In a past blog I discussed the garbage can model of decision-making, and focused on being novel in decisions. Today, I am looking at reducing the risk and uncertainty inherent in any startup.

Risk identification is a process that systematically and continuously identifies current and potential risks that might have an adverse affect on a startup. The impact of the risk is affected by both frequency (lots of events) and severity (potential big losses). Most companies don’t worry much about frequent small losses. Office supplies disappearing or the local candy store missing a few small low cost items are two examples of a small loss. However, with severe losses, many organizations take precautions to protect events from occurring. Examples here might include large ticket items missing in the isles of retailers or a few items being chained down so that only department managers can help you try on the expensive goods.

In decision-making, the risk inherent about when key decisions should be made is often due to the lack of sufficient information to reduce the uncertainty. Strategies to deal with this issue may include:

  1. Postponing the decision. Sometimes decisions appear urgent but are not.
  2. Splitting up the decision into a series of real options. Break the decision into small bite size pieces this reducing any significant investment.
  3. Changing the order of decisions. Sometimes a client may ask for customization that may not benefit the strategic direction or value of the organization. In response, the startup can change the sequence to only payment upfront or with proof of performance before investing in the customization.

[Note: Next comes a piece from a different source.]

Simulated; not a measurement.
{"material": "amorphous Ge₁₅Se₈₅", "family": "infrared chalcogenide glasses", "design": {"base": "Se", "second": "Ge", "second_percent": 15, "third": null, "third_percent": 0, "fourth": null, "fourth_percent": 0}, "nominal_atomic_percent": {"Ge": 15.0, "Se": 85.0}, "method": "One cell of this glass, which learned potentials quenched from the melt and DFT then relaxed. One cell's values scatter about the glass's. The melts were cooled under a load, which was chosen to bring six trial glasses near their measured densities. So fast a quench leaves more disorder than a real glass has, and the composition may really crystallise or unmix. VASP then calculated the cells in r²SCAN+rVV10 at one k-point, without spin. A cell counts as relaxed if no force is over 0.15 eV/Å. A learned potential proposes how the ions follow a strain or a field, and directions in which it slides are pinned. That can leave one cell's modulus a fifth too high. The moduli are Voigt's averages, an upper bound. Neighbours are counted within 0.4 Å of the sum of their covalent radii but not across four-membered rings, and their means are over the atoms. The mean bond length averages each kind of bond's median. The formation energy is from the elements' crystals and molecules, whose runs had their own cutoff and k-meshes, with no correction. The electrons' responses are plain r²SCAN's. The spectrum is of independent electrons on a finer mesh, with the empty bands raised by HSE06's shift. Tauc's line is fitted where α is 100,000 to 400,000 per cm. The index is at 1550 nm, from that spectrum alone. The index leaves out the defects' absorption, below the Tauc gap or under 0.25 eV in r²SCAN. A nearly gapless cell's index can be a fifth from the others'.", "check_against_measurements": {"summary": "Against measurements on chalcogenide films and glasses, this method's mean error, and its root-mean-square error in a change, were: density 3% low and 4% (32 cases, and 1 with no value); Young's modulus 14% low and 20% (32 cases); index 7% high and 11% (18 cases); dielectric constant κ 4% high and 24% (8 cases, and 2 with no value); Tauc gap 22% low and 29% (27 cases). Over amorphous materials of all sorts, they were 1% high and 2% for 50 bond lengths, and 1% high and 13% for 53 coordination numbers. Between like materials the Tauc gap did no better than predicting no change. There were too few cases to judge dielectric constant κ. No formation energy or thermal conductivity was compared.", "properties": {"density": {"bar": "met", "least_change_taken_as_resolved": "10%"}, "Young's modulus": {"bar": "missed, with an error in a change of 20%, against a bar of 13% and 44% for predicting no change", "least_change_taken_as_resolved": "22%"}, "refractive index": {"bar": "missed, with an error in a change of 11%, against a bar of 3.5% and 22% for predicting no change", "least_change_taken_as_resolved": "13%"}, "mean bond length": {"bar": "missed, with an error in a change of 2.7% among films, against a bar of 2% and 22% for predicting no change", "least_change_taken_as_resolved": "4%"}, "mean coordination number": {"bar": "missed, with an error in a change of 13% (15% among films), against a bar of 10% and 69% for predicting no change", "least_change_taken_as_resolved": "17%"}}, "failed": {"Tauc gap, between like materials": "an error in a change of 29%, against a bar of 9% and 24% for predicting no change"}}, "atoms_in_the_cell": {"Ge": 15, "Se": 85}, "density_g_per_cm3": 4.145, "youngs_modulus_gpa": 14.973, "mean_coordination": 2.3, "mean_bond_length_angstrom": 2.373, "formation_energy_ev_per_atom": -0.043, "bulk_modulus_gpa": 11.328, "shear_modulus_gpa": 5.85, "failures": [], "structure_from_the_learned_potential": {"cubic_cell_side_angstrom": 14.528, "positions_angstrom": {"Ge": [[7.931, 8.067, 8.659], [3.774, 8.838, 14.095], [1.215, 12.922, 2.989], [1.43, 10.798, 5.086], [1.998, 12.008, 13.901], [0.054, 7.264, 10.427], [2.268, 7.678, 7.701], [8.529, 4.568, 13.773], [0.195, 0.617, 13.598], [1.679, 4.376, 8.905], [5.776, 2.352, 13.347], [10.648, 3.264, 6.803], [7.269, 11.857, 8.631], [10.276, 6.553, 0.686], [1.7, 3.653, 12.487]], "Se": [[12.948, 3.999, 2.024], [8.165, 2.258, 13.51], [3.659, 7.4, 1.448], [1.592, 9.659, 13.61], [8.32, 11.848, 13.429], [5.725, 12.15, 5.633], [1.391, 2.243, 5.922], [11.654, 10.622, 5.501], [11.417, 7.61, 8.929], [6.256, 2.72, 9.845], [11.639, 9.362, 2.421], [0.582, 3.993, 2.956], [7.312, 5.396, 11.94], [0.957, 6.206, 3.687], [7.337, 7.417, 5.265], [10.994, 12.466, 4.225], [14.339, 12.801, 13.469], [7.555, 14.168, 3.781], [4.918, 4.584, 13.65], [3.001, 12.545, 1.474], [5.008, 1.394, 11.308], [1.266, 7.459, 1.773], [6.285, 6.289, 8.491], [0.061, 6.788, 12.79], [2.112, 8.37, 9.958], [8.013, 12.0, 6.402], [9.151, 8.105, 6.595], [10.893, 13.251, 0.368], [3.552, 11.785, 8.851], [11.135, 11.63, 7.57], [9.933, 8.619, 14.073], [3.01, 4.699, 10.828], [1.772, 2.068, 8.255], [5.149, 10.739, 0.089], [12.799, 2.527, 7.538], [10.927, 3.477, 10.368], [9.499, 4.292, 8.63], [6.473, 10.591, 12.64], [6.33, 9.745, 9.192], [12.799, 13.278, 7.426], [3.605, 12.81, 12.344], [14.033, 4.519, 12.769], [14.359, 0.28, 2.548], [9.573, 1.233, 6.027], [4.81, 1.352, 4.182], [9.191, 12.511, 9.895], [2.97, 5.475, 7.259], [2.293, 13.005, 5.119], [11.921, 7.016, 2.371], [11.155, 0.039, 12.914], [4.815, 0.873, 0.384], [5.828, 10.957, 3.659], [8.347, 1.007, 2.082], [1.446, 1.403, 11.764], [12.997, 9.011, 9.915], [8.203, 13.519, 11.772], [3.292, 3.111, 4.935], [8.207, 5.593, 1.367], [6.868, 12.544, 2.189], [4.648, 7.916, 12.059], [3.014, 9.096, 4.587], [11.74, 1.515, 9.392], [8.312, 9.501, 0.947], [7.671, 1.043, 8.984], [9.549, 7.846, 10.379], [1.314, 1.315, 1.045], [0.327, 10.343, 7.129], [10.79, 4.862, 5.078], [6.974, 7.72, 12.543], [2.813, 4.003, 0.024], [12.368, 14.199, 5.255], [10.638, 0.397, 1.981], [0.153, 8.064, 6.665], [10.866, 4.99, 13.55], [9.471, 9.843, 3.084], [14.032, 5.331, 9.109], [3.96, 9.041, 6.726], [7.369, 1.629, 6.708], [11.399, 3.131, 3.531], [12.596, 1.682, 13.687], [5.406, 13.362, 8.767], [2.301, 12.984, 10.387], [5.407, 2.346, 2.188], [14.509, 10.942, 3.216], [6.964, 5.412, 6.418]]}}, "structure_relaxed_by_dft": {"cubic_cell_side_angstrom": 14.621, "positions_angstrom": {"Ge": [[8.031, 8.082, 8.761], [3.74, 8.815, 14.149], [1.194, 12.996, 2.986], [1.437, 10.905, 5.14], [2.048, 12.067, 14.03], [0.07, 7.281, 10.543], [2.258, 7.772, 7.79], [8.599, 4.555, 13.803], [0.248, 0.582, 13.696], [1.693, 4.433, 8.978], [5.819, 2.311, 13.41], [10.665, 3.398, 6.72], [7.386, 11.848, 8.733], [10.346, 6.62, 0.596], [1.731, 3.633, 12.543]], "Se": [[12.998, 4.056, 1.973], [8.221, 2.244, 13.529], [3.591, 7.405, 1.431], [1.598, 9.723, 13.628], [8.262, 11.909, 13.54], [5.945, 12.186, 5.625], [1.415, 2.383, 5.955], [11.782, 10.646, 5.568], [11.533, 7.734, 8.938], [6.379, 2.685, 9.947], [11.691, 9.403, 2.407], [0.506, 4.051, 2.986], [7.338, 5.398, 11.996], [0.886, 6.283, 3.678], [7.303, 7.501, 5.413], [11.051, 12.508, 4.357], [14.471, 12.86, 13.624], [7.491, 14.285, 3.771], [4.964, 4.546, 13.734], [3.021, 12.564, 1.527], [5.038, 1.383, 11.353], [1.193, 7.501, 1.744], [6.342, 6.347, 8.639], [0.108, 6.766, 12.907], [2.114, 8.43, 10.073], [8.184, 12.085, 6.515], [9.183, 8.179, 6.669], [10.865, 13.344, 0.327], [3.692, 11.752, 9.094], [11.274, 11.664, 7.657], [9.939, 8.757, 14.194], [3.046, 4.713, 10.9], [1.776, 2.135, 8.266], [5.186, 10.608, 0.166], [12.819, 2.677, 7.483], [10.935, 3.737, 10.288], [9.466, 4.431, 8.512], [6.443, 10.571, 12.757], [6.418, 9.752, 9.314], [12.786, 13.421, 7.51], [3.661, 13.009, 12.572], [14.147, 4.5, 12.811], [14.437, 0.259, 2.534], [9.616, 1.336, 6.006], [4.945, 1.528, 4.191], [9.26, 12.579, 10.057], [2.971, 5.565, 7.333], [2.303, 13.119, 5.104], [11.986, 7.048, 2.299], [11.234, 0.039, 12.978], [4.871, 0.854, 0.385], [6.053, 10.968, 3.663], [8.367, 1.039, 2.088], [1.466, 1.376, 11.828], [13.094, 9.029, 10.092], [8.115, 13.541, 11.871], [3.43, 3.208, 5.073], [8.262, 5.656, 1.267], [7.09, 12.576, 2.165], [4.682, 7.926, 12.099], [3.025, 9.188, 4.656], [11.754, 1.76, 9.39], [8.307, 9.387, 1.081], [7.776, 1.035, 9.001], [9.688, 7.801, 10.449], [1.322, 1.323, 1.07], [0.347, 10.488, 7.204], [10.752, 4.989, 4.961], [6.997, 7.726, 12.628], [2.835, 3.968, 14.614], [12.519, 14.15, 5.22], [10.629, 0.351, 1.97], [0.145, 8.2, 6.771], [10.933, 5.004, 13.579], [9.563, 9.808, 3.178], [14.128, 5.394, 9.19], [3.973, 9.116, 6.791], [7.416, 1.621, 6.718], [11.329, 3.268, 3.404], [12.718, 1.623, 13.79], [5.508, 13.328, 8.842], [2.456, 13.073, 10.548], [5.37, 2.477, 2.114], [14.564, 11.016, 3.286], [6.944, 5.485, 6.524]]}}, "run_times": ["melt and quench on a learned NEP in LAMMPS, and an anneal on PET-MAD-S 1.6, 6 runs (100 atoms): 834 to 2,710 s each on 4 vCPUs (AMD EPYC, Intel Xeon).", "r²SCAN+rVV10 relaxation in VASP, 6 runs (100 atoms): 252 to 1,054 s each on 16 vCPUs (AMD EPYC, Intel Xeon).", "r²SCAN response to a field in VASP, 4 runs (100 atoms): 1,170 to 2,705 s each on 16 vCPUs (AMD EPYC, Intel Xeon).", "r²SCAN+rVV10 force constants in VASP, 4 runs (100 atoms): 428 to 719 s each on 16 vCPUs (AMD EPYC, Intel Xeon).", "r²SCAN+rVV10 elastic constants in VASP, 6 runs (100 atoms): 674 to 1,394 s each on 16 vCPUs (AMD EPYC, Intel Xeon).", "HSE06 levels in VASP, 4 runs (100 atoms): 200 to 323 s each on 16 vCPUs (AMD EPYC).", "r²SCAN optical spectrum in VASP, 4 runs (100 atoms): 406 to 716 s each on 16 vCPUs (AMD EPYC, Intel Xeon)."]}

The CEO may not always initiate all important decision-making. Empowering employees is a very effective way to deal with every day minor decisions. If the decision is too important to delegate, then another way to manage the risk is to consult with a board member or trusted advisor. Even then, always try to find the HIPPO (the industry’s Highest Paid Person’s Opinion). Delegating up or outsourcing may be the best option when dealing with risk issues.

Managing risk and decisions can also be accomplished through insurance, or outsourcing. Startups often hire distributors and/or transportation companies to take on the logistics of moving product not only because it is less expensive but also because these outsource companies have the know-how to manage these specific operational risk.

In startups there are other types of identifiable risk that may include market risk, supplier risk, default risk by clients and others that are usually addressed in the planning process. Managing risk and managing decisions travel in lock step with similar processes. However you manage risk, make sure the process is around a strategic framework and one that allows for continuous monitoring.

Garbage In, Garbage Out: The Garbage Can Solutions Model

The children’s story “Alice in Wonderland clearly identifies the paradigm of the Garbage Can Solution model. When Alice meets the ever-elusive Cheshire Cat they have this conversation:

‘Would you tell me, please, which way I ought to go from here?’

`That depends a good deal on where you want to get to,’ said the Cat.

`I don’t much care where–‘ said Alice.

`Then it doesn’t matter which way you go,’ said the Cat.

`–so long as I get SOMEWHERE,’ Alice added as an explanation.

`Oh, you’re sure to do that,’ said the Cat, `if you only walk long enough.’

The question is if SOMEWHERE is the right place.

“Entrepreneurship is […]a way of thinking that emphasizes opportunities over threats,” according to strategic thinkers such as Krueger, Reilly and Carsrud. The “somewhere” alluded to by Alice can be either threatening or opportunistic for an entrepreneur. It can also be both. The trick is to know the difference.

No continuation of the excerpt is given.